▸ Task brief
Given the records below, would you repeat exactly the lines that begin at the one containing "Within GFN1-xTB (tight" and end at the one containing "Within LDA, NiAs-type", inclusive?

▸ Records supplied

'''

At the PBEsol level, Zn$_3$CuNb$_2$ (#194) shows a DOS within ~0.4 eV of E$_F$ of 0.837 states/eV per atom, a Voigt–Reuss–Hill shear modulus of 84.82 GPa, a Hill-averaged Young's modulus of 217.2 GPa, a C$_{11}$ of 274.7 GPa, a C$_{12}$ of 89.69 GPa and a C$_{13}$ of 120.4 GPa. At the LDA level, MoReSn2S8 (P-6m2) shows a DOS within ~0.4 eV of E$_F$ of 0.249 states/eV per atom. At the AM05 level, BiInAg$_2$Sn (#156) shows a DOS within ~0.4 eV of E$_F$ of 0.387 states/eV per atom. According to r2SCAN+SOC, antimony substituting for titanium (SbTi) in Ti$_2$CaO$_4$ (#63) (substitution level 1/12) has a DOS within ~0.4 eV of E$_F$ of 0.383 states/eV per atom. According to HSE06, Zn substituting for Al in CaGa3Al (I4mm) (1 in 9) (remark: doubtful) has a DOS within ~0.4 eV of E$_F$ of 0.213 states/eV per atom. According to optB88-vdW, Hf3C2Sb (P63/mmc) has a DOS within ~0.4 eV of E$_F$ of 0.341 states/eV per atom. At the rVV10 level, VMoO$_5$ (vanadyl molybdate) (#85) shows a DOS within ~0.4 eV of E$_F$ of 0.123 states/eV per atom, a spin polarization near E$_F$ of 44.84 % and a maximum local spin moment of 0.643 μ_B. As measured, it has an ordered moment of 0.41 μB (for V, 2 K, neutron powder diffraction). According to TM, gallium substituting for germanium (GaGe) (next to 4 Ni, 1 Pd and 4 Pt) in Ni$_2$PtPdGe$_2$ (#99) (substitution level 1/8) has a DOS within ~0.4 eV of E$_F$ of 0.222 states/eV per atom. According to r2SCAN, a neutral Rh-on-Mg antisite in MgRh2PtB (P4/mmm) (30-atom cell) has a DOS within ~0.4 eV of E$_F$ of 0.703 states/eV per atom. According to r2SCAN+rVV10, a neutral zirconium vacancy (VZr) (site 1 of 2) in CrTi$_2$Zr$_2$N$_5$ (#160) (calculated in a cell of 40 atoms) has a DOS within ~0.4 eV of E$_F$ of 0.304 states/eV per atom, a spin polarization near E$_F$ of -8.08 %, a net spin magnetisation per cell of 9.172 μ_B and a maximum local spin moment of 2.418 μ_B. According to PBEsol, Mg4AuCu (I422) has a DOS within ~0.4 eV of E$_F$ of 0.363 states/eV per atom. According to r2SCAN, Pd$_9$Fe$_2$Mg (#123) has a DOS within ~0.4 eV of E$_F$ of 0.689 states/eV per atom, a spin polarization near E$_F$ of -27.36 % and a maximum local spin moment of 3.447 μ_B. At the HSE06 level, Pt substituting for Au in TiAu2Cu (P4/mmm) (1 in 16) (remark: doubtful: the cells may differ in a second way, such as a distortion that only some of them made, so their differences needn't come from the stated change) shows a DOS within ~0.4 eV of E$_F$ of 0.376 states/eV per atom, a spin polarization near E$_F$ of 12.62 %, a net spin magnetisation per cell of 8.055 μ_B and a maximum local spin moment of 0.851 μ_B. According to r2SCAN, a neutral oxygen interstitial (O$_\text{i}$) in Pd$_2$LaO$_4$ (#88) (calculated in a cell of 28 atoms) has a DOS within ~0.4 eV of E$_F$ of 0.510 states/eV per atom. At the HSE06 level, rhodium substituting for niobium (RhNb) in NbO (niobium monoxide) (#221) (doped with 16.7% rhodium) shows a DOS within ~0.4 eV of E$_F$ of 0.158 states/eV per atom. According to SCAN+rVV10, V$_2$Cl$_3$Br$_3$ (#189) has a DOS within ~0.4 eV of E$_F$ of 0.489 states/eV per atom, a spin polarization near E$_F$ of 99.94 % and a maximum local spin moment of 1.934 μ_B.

'''
'''

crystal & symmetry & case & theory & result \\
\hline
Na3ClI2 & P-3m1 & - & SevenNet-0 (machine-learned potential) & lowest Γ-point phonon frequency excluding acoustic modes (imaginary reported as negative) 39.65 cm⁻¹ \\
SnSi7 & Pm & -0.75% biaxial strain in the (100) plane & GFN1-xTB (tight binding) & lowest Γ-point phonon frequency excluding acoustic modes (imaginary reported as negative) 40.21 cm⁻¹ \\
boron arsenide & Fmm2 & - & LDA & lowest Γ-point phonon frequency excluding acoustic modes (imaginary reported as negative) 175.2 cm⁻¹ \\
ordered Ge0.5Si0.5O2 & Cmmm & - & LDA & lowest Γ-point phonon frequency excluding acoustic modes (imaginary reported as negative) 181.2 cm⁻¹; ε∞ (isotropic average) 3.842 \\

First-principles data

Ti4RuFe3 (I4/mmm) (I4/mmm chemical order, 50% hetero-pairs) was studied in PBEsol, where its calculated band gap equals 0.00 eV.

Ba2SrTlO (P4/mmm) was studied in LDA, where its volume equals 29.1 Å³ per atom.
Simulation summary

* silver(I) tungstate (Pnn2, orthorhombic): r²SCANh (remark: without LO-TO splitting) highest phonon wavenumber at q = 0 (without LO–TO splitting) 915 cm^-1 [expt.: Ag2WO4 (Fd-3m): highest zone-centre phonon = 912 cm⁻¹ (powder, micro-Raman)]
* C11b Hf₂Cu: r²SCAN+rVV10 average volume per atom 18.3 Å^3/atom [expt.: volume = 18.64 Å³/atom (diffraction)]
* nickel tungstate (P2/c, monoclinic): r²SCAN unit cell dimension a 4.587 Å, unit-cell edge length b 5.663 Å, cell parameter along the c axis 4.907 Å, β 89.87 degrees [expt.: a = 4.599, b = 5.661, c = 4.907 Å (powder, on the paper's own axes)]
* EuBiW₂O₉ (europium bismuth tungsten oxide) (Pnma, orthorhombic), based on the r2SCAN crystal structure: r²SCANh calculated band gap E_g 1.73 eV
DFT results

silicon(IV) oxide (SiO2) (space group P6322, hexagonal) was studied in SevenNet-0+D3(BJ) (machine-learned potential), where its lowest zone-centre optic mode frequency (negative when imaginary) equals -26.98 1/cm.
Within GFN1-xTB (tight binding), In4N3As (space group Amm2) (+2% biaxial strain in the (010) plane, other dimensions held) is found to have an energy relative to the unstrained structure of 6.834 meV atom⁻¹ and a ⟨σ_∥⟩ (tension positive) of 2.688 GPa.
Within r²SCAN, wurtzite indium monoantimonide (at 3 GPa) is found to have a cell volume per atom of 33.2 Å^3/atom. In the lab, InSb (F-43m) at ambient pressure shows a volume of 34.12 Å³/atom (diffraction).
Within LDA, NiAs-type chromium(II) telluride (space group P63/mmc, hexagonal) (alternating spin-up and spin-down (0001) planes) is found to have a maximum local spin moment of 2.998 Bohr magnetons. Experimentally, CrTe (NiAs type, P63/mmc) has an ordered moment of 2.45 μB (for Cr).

'''

▸ Response to the exercise
Within GFN1-xTB (tight binding), In4N3As (space group Amm2) (+2% biaxial strain in the (010) plane, other dimensions held) is found to have an energy relative to the unstrained structure of 6.834 meV atom⁻¹ and a ⟨σ_∥⟩ (tension positive) of 2.688 GPa.
Within r²SCAN, wurtzite indium monoantimonide (at 3 GPa) is found to have a cell volume per atom of 33.2 Å^3/atom. In the lab, InSb (F-43m) at ambient pressure shows a volume of 34.12 Å³/atom (diffraction).
Within LDA, NiAs-type chromium(II) telluride (space group P63/mmc, hexagonal) (alternating spin-up and spin-down (0001) planes) is found to have a maximum local spin moment of 2.998 Bohr magnetons. Experimentally, CrTe (NiAs type, P63/mmc) has an ordered moment of 2.45 μB (for Cr).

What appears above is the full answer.